_Exercise details_.
Using the listing below, retype exactly the lines starting at the one with "r2SCAN+rVV10 predicts that Bi₂BaLi₂S₂" and ending at the one with "GGA-PBEsol gives Ag₂PdY₂La", and include both.

Start of Block

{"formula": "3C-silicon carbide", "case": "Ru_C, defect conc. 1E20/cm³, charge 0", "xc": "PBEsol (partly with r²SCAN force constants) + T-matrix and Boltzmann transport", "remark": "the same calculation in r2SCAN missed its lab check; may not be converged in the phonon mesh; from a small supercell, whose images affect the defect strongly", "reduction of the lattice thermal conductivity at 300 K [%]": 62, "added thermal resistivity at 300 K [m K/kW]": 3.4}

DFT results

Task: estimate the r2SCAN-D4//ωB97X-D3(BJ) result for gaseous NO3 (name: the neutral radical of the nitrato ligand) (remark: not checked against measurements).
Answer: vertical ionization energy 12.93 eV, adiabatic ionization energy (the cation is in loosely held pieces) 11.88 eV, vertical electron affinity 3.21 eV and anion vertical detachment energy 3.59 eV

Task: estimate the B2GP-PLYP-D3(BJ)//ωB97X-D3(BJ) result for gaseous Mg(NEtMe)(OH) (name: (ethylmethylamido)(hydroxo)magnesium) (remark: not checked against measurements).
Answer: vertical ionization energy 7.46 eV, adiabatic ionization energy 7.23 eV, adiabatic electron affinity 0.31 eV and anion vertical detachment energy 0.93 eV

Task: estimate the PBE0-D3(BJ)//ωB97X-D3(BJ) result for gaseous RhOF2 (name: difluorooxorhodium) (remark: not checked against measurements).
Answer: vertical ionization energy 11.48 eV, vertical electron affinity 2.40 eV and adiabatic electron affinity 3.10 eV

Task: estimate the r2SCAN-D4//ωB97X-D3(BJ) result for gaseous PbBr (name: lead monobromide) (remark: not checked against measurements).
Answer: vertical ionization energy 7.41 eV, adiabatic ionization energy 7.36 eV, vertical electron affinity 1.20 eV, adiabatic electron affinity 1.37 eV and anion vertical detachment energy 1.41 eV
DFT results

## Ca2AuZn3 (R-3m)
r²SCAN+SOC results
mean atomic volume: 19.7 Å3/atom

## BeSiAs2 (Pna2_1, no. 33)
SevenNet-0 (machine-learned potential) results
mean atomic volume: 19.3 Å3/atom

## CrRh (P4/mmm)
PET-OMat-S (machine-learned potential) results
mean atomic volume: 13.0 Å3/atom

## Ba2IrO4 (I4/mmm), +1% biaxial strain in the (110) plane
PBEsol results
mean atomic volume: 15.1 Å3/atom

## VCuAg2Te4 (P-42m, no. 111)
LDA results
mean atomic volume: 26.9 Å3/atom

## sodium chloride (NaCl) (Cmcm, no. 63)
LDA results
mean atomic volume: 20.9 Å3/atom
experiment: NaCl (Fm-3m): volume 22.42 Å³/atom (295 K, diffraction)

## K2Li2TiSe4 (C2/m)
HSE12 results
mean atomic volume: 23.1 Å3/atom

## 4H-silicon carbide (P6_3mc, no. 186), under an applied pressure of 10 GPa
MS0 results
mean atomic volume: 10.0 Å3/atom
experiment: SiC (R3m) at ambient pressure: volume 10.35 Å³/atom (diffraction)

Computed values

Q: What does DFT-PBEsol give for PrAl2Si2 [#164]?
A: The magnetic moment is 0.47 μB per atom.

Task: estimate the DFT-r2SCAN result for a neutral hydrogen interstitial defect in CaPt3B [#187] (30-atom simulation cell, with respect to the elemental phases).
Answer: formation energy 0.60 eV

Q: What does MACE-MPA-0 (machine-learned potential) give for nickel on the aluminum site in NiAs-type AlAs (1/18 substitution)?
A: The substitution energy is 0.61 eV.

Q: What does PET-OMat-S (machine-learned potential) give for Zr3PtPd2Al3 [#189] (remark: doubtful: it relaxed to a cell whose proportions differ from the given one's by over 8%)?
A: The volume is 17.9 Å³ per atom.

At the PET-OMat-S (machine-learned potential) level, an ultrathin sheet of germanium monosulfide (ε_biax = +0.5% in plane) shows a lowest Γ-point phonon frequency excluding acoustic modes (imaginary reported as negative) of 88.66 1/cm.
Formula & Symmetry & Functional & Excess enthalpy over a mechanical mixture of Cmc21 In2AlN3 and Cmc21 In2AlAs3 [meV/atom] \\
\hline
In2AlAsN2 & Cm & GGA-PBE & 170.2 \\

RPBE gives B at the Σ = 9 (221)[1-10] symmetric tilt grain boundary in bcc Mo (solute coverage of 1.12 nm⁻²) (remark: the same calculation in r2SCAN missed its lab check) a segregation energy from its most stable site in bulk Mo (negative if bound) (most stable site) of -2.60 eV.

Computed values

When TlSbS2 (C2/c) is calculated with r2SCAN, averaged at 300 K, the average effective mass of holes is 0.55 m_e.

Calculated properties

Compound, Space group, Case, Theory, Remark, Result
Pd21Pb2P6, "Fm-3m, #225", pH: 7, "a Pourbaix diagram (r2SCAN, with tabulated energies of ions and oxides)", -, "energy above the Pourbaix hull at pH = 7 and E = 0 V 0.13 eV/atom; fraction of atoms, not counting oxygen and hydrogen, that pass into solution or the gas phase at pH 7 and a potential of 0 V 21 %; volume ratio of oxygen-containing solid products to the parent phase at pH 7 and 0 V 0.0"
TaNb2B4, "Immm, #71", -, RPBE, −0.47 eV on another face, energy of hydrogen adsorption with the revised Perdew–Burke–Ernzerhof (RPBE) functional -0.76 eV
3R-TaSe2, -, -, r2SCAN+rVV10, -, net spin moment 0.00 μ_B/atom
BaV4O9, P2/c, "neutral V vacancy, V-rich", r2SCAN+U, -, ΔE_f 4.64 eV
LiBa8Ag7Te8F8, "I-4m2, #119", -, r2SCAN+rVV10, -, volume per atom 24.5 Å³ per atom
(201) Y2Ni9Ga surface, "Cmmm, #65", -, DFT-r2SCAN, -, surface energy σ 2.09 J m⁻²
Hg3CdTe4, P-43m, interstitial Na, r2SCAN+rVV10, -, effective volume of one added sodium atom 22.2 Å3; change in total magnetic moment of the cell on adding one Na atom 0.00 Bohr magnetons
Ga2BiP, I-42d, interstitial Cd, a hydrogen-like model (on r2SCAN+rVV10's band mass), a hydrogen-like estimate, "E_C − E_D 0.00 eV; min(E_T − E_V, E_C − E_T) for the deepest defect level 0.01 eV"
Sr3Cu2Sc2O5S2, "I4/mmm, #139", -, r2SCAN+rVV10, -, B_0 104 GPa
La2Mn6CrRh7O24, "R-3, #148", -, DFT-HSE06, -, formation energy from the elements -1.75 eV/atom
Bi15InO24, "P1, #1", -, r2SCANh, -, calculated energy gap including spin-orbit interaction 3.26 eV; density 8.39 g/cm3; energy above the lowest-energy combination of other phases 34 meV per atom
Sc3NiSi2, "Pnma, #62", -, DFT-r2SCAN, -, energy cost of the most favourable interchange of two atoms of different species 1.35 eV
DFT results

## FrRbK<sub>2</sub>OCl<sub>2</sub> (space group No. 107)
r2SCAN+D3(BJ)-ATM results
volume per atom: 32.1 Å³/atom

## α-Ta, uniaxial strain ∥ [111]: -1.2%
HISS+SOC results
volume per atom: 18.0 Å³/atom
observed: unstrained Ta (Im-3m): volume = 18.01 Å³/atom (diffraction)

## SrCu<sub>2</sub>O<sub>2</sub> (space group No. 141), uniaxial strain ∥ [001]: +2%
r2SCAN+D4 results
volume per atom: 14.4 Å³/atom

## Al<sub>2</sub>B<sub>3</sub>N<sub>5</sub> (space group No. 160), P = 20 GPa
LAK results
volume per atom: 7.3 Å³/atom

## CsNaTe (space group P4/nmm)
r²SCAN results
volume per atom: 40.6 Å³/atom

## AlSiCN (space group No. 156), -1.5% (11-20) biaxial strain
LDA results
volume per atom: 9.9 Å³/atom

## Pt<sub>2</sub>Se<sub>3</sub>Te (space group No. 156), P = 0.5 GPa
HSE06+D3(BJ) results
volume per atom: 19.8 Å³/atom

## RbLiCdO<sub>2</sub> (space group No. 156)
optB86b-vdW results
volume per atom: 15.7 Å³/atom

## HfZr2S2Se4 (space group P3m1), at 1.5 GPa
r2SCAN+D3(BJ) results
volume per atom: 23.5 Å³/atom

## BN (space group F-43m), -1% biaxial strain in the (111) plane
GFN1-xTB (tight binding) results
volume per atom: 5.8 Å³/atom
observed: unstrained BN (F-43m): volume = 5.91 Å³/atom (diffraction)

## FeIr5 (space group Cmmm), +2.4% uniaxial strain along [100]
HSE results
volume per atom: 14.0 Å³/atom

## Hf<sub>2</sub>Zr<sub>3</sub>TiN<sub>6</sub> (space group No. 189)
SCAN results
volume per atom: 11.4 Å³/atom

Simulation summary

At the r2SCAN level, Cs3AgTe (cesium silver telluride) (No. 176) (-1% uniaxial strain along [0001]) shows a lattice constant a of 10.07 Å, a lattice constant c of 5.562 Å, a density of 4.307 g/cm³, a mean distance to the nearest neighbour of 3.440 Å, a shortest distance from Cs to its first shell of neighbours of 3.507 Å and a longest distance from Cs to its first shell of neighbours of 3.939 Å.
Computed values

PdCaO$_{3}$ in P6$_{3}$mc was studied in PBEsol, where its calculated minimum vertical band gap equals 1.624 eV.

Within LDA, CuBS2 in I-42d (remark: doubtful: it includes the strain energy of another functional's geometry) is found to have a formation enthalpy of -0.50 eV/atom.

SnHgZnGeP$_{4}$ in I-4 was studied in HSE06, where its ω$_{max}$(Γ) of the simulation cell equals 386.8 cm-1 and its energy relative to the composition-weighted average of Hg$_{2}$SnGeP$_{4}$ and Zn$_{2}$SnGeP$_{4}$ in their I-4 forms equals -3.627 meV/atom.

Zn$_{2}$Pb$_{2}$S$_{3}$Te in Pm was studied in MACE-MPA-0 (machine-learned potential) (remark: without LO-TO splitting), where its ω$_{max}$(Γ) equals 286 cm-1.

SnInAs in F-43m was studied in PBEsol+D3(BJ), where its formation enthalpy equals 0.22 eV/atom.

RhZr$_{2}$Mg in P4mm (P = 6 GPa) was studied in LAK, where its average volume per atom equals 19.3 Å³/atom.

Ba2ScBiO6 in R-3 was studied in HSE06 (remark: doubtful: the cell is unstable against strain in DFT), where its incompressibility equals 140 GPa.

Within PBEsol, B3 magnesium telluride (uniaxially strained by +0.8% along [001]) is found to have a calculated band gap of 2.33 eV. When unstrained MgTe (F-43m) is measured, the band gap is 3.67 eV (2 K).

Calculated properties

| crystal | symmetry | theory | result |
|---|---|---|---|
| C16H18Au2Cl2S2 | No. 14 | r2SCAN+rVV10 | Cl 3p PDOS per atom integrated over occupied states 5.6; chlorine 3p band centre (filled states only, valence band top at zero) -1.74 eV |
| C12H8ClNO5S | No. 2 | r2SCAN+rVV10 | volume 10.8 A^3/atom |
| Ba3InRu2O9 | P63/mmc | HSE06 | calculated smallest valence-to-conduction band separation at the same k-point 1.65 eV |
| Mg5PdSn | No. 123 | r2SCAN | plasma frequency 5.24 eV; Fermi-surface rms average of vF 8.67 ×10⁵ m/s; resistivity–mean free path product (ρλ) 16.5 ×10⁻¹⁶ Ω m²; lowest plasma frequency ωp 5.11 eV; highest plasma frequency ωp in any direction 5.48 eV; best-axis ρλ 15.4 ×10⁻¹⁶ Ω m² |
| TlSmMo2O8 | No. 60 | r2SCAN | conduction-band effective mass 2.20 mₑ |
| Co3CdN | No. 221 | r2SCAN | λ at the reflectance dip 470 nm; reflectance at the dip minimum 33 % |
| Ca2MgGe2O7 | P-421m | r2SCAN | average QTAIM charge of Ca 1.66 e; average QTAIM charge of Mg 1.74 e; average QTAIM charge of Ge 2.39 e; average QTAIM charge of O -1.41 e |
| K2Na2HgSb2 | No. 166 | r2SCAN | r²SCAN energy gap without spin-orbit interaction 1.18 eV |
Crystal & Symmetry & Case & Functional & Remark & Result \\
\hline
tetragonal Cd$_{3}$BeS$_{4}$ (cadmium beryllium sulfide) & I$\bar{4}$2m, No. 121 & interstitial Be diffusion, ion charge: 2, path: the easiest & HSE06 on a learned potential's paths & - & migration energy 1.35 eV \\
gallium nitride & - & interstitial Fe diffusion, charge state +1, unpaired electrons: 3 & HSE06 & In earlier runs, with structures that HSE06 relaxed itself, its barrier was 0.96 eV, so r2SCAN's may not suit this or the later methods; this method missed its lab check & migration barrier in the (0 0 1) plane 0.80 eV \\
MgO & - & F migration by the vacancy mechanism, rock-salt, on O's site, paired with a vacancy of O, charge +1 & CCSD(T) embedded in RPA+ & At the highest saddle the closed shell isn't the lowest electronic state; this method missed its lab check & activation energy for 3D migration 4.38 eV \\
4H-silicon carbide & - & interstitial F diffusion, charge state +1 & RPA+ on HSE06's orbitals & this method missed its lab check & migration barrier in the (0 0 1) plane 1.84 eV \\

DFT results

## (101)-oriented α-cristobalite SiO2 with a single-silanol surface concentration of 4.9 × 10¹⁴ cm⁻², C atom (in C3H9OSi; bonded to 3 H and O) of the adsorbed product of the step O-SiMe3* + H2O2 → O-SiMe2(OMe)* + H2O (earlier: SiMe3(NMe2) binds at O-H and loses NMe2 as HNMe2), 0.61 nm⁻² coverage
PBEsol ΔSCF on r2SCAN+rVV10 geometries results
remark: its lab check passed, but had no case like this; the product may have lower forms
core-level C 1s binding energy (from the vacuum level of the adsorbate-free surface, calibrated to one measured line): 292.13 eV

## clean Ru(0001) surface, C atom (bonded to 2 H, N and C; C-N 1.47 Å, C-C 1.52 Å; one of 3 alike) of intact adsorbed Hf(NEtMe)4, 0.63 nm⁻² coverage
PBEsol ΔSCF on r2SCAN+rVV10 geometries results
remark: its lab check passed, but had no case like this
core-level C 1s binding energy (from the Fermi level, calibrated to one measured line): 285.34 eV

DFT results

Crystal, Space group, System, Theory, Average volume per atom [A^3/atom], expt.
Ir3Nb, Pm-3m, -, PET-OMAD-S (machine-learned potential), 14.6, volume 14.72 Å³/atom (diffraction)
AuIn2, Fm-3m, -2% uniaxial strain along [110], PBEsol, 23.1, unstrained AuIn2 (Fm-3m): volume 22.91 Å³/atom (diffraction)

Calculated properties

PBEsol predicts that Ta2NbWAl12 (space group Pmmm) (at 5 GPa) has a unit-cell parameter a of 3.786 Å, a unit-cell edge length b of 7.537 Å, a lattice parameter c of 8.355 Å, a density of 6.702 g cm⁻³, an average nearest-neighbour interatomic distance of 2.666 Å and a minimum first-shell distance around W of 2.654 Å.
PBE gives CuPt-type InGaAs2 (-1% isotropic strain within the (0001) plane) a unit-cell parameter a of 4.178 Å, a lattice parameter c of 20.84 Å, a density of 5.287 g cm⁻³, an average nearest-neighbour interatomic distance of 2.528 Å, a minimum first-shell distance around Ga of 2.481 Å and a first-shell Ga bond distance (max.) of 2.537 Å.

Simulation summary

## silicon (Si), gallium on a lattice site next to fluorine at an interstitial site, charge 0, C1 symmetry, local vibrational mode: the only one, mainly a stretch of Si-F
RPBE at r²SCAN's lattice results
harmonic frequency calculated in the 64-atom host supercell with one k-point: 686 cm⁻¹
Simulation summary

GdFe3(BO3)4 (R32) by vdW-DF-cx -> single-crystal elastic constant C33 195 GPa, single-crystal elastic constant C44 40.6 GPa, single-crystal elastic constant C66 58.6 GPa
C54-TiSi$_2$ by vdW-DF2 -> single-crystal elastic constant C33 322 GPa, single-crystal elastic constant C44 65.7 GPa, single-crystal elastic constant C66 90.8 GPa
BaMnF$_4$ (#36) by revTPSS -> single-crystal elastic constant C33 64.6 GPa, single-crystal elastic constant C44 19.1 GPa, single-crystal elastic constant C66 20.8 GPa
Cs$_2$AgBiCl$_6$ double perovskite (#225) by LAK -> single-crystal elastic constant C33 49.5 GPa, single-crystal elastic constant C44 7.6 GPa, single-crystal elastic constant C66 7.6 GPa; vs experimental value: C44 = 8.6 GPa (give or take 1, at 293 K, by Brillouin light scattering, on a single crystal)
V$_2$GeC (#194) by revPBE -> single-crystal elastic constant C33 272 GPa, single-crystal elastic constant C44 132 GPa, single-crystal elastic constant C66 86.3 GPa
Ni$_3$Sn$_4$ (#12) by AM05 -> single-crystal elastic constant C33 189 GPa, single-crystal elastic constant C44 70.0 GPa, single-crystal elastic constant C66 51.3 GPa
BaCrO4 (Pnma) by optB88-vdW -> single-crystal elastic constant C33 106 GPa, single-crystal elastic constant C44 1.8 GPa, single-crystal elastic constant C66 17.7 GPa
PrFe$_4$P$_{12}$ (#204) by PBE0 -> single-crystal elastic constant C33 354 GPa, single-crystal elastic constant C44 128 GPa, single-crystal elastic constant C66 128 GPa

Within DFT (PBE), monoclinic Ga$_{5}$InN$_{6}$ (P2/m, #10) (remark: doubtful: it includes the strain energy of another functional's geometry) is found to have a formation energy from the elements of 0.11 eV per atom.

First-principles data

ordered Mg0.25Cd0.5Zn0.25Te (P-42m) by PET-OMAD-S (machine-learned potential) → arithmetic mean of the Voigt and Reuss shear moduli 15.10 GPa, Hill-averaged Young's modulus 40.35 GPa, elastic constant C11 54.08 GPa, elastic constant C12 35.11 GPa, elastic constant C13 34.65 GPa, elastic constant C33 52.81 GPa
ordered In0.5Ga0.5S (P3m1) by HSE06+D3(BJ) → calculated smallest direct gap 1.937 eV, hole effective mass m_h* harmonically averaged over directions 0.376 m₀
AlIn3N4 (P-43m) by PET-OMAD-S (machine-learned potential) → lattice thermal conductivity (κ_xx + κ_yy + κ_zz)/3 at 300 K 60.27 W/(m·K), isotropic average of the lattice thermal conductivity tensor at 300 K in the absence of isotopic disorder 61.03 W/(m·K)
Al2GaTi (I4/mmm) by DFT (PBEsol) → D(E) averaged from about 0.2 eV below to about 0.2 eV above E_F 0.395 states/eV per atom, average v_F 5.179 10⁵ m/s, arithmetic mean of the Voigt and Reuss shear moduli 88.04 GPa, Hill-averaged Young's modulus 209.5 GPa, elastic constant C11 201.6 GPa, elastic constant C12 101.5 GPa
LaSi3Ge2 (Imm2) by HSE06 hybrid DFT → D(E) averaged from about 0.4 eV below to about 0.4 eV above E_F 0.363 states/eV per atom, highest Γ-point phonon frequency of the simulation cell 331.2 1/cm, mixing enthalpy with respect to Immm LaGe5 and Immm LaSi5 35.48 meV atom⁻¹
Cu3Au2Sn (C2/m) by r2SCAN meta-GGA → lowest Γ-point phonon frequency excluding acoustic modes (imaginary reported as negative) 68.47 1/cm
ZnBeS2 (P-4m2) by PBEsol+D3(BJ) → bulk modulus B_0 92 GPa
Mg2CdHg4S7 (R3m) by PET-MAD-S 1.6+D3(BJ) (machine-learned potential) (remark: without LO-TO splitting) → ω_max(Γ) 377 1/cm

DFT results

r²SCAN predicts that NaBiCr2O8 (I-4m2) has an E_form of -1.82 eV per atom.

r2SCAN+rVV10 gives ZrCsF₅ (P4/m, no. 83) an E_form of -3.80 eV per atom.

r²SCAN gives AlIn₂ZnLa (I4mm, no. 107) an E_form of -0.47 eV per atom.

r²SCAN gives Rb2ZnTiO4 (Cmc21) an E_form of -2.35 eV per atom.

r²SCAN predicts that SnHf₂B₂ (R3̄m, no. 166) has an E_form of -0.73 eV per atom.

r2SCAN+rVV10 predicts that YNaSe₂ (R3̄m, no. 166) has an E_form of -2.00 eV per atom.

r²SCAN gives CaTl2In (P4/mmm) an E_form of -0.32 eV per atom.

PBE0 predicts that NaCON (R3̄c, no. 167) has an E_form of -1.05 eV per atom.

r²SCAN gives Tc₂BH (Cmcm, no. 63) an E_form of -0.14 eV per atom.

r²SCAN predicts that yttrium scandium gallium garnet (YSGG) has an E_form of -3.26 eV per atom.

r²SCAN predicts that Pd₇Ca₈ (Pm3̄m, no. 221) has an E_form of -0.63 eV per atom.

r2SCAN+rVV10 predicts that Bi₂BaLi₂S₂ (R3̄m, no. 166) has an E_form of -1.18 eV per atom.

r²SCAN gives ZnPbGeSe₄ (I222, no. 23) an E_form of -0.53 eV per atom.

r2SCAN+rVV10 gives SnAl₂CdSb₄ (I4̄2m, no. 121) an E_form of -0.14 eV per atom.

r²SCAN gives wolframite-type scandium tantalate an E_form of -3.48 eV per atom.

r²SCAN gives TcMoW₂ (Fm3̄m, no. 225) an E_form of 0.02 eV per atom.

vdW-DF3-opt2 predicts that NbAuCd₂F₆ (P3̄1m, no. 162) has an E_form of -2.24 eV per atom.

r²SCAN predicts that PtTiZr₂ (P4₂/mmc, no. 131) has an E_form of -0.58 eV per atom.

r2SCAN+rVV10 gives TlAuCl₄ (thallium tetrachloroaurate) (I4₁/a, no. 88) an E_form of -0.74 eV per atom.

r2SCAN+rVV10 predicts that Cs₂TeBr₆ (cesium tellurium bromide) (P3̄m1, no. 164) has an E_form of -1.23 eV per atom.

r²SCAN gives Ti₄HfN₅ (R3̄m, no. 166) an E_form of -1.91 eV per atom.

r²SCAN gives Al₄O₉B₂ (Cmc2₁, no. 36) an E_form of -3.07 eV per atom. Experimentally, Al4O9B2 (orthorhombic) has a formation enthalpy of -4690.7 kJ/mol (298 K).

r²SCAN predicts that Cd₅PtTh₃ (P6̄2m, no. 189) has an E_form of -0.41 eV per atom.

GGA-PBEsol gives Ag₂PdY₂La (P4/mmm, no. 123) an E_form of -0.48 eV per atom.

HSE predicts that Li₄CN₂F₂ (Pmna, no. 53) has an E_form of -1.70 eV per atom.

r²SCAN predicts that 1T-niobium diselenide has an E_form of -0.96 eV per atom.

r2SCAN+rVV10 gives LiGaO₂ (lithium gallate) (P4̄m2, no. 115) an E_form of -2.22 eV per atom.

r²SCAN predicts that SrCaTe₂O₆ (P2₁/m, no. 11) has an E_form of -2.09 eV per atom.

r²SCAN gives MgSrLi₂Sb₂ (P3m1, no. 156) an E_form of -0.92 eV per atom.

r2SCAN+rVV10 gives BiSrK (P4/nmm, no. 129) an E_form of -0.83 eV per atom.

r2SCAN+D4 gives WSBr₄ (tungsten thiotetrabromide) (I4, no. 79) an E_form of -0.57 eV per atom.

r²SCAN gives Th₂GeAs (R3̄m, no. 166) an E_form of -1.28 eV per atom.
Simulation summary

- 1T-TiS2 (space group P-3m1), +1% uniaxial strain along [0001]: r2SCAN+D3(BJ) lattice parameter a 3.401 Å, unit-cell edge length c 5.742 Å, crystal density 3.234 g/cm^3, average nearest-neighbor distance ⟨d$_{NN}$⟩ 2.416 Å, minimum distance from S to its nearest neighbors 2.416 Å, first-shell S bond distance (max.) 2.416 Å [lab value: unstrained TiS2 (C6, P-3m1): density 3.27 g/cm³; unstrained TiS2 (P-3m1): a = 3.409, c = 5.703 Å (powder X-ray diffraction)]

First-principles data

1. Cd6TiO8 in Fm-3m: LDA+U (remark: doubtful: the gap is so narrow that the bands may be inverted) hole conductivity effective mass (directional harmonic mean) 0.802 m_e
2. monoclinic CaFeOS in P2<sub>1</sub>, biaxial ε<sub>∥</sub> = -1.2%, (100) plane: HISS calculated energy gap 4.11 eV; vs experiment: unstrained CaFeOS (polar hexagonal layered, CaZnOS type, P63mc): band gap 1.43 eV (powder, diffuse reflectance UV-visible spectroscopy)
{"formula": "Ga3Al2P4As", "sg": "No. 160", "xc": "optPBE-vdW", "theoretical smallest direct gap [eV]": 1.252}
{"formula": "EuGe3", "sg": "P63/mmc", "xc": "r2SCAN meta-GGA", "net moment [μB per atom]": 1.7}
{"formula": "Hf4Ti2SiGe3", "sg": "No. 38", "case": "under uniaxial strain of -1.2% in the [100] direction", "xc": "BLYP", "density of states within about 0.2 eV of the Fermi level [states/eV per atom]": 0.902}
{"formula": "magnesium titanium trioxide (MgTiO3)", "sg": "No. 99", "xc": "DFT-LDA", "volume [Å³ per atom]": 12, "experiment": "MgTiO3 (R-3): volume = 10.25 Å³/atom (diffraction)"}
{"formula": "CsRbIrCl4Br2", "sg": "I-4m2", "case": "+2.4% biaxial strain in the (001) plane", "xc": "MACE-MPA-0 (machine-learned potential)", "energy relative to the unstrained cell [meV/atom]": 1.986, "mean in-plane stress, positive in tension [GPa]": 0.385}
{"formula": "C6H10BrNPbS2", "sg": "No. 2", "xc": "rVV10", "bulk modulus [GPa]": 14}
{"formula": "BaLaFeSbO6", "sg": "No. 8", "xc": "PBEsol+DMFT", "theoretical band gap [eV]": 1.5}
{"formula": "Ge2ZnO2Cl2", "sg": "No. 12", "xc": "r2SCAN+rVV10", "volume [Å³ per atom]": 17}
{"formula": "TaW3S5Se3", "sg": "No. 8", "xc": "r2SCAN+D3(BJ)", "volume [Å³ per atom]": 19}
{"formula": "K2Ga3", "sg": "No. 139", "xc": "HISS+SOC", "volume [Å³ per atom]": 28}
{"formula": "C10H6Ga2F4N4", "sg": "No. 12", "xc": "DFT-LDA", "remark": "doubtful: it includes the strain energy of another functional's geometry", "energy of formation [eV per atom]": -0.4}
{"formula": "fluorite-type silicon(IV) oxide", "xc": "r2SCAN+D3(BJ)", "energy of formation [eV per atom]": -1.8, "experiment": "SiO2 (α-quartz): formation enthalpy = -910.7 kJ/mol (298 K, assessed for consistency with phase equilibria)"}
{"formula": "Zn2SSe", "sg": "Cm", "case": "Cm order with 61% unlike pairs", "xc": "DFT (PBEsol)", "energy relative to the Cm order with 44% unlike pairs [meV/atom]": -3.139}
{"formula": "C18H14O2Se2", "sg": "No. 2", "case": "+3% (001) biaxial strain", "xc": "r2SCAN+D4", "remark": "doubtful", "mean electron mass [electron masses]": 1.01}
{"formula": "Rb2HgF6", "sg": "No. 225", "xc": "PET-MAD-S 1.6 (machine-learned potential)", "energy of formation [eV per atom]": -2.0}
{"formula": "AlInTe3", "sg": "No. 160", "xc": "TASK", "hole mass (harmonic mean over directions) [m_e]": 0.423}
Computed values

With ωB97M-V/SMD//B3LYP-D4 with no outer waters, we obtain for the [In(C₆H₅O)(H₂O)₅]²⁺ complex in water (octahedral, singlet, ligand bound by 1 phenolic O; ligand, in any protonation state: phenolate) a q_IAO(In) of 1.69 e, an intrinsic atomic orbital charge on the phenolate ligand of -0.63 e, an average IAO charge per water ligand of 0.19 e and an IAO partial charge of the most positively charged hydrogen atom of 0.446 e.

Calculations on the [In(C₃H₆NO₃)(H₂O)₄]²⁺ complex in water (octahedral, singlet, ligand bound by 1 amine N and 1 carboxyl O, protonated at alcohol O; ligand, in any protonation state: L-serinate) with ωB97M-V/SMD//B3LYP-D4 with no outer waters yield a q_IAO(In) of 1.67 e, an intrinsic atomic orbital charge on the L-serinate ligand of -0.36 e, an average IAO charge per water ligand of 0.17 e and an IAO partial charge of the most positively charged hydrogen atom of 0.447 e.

End of Block

_Exercise answer_.
r2SCAN+rVV10 predicts that Bi₂BaLi₂S₂ (R3̄m, no. 166) has an E_form of -1.18 eV per atom.

r²SCAN gives ZnPbGeSe₄ (I222, no. 23) an E_form of -0.53 eV per atom.

r2SCAN+rVV10 gives SnAl₂CdSb₄ (I4̄2m, no. 121) an E_form of -0.14 eV per atom.

r²SCAN gives wolframite-type scandium tantalate an E_form of -3.48 eV per atom.

r²SCAN gives TcMoW₂ (Fm3̄m, no. 225) an E_form of 0.02 eV per atom.

vdW-DF3-opt2 predicts that NbAuCd₂F₆ (P3̄1m, no. 162) has an E_form of -2.24 eV per atom.

r²SCAN predicts that PtTiZr₂ (P4₂/mmc, no. 131) has an E_form of -0.58 eV per atom.

r2SCAN+rVV10 gives TlAuCl₄ (thallium tetrachloroaurate) (I4₁/a, no. 88) an E_form of -0.74 eV per atom.

r2SCAN+rVV10 predicts that Cs₂TeBr₆ (cesium tellurium bromide) (P3̄m1, no. 164) has an E_form of -1.23 eV per atom.

r²SCAN gives Ti₄HfN₅ (R3̄m, no. 166) an E_form of -1.91 eV per atom.

r²SCAN gives Al₄O₉B₂ (Cmc2₁, no. 36) an E_form of -3.07 eV per atom. Experimentally, Al4O9B2 (orthorhombic) has a formation enthalpy of -4690.7 kJ/mol (298 K).

r²SCAN predicts that Cd₅PtTh₃ (P6̄2m, no. 189) has an E_form of -0.41 eV per atom.

GGA-PBEsol gives Ag₂PdY₂La (P4/mmm, no. 123) an E_form of -0.48 eV per atom.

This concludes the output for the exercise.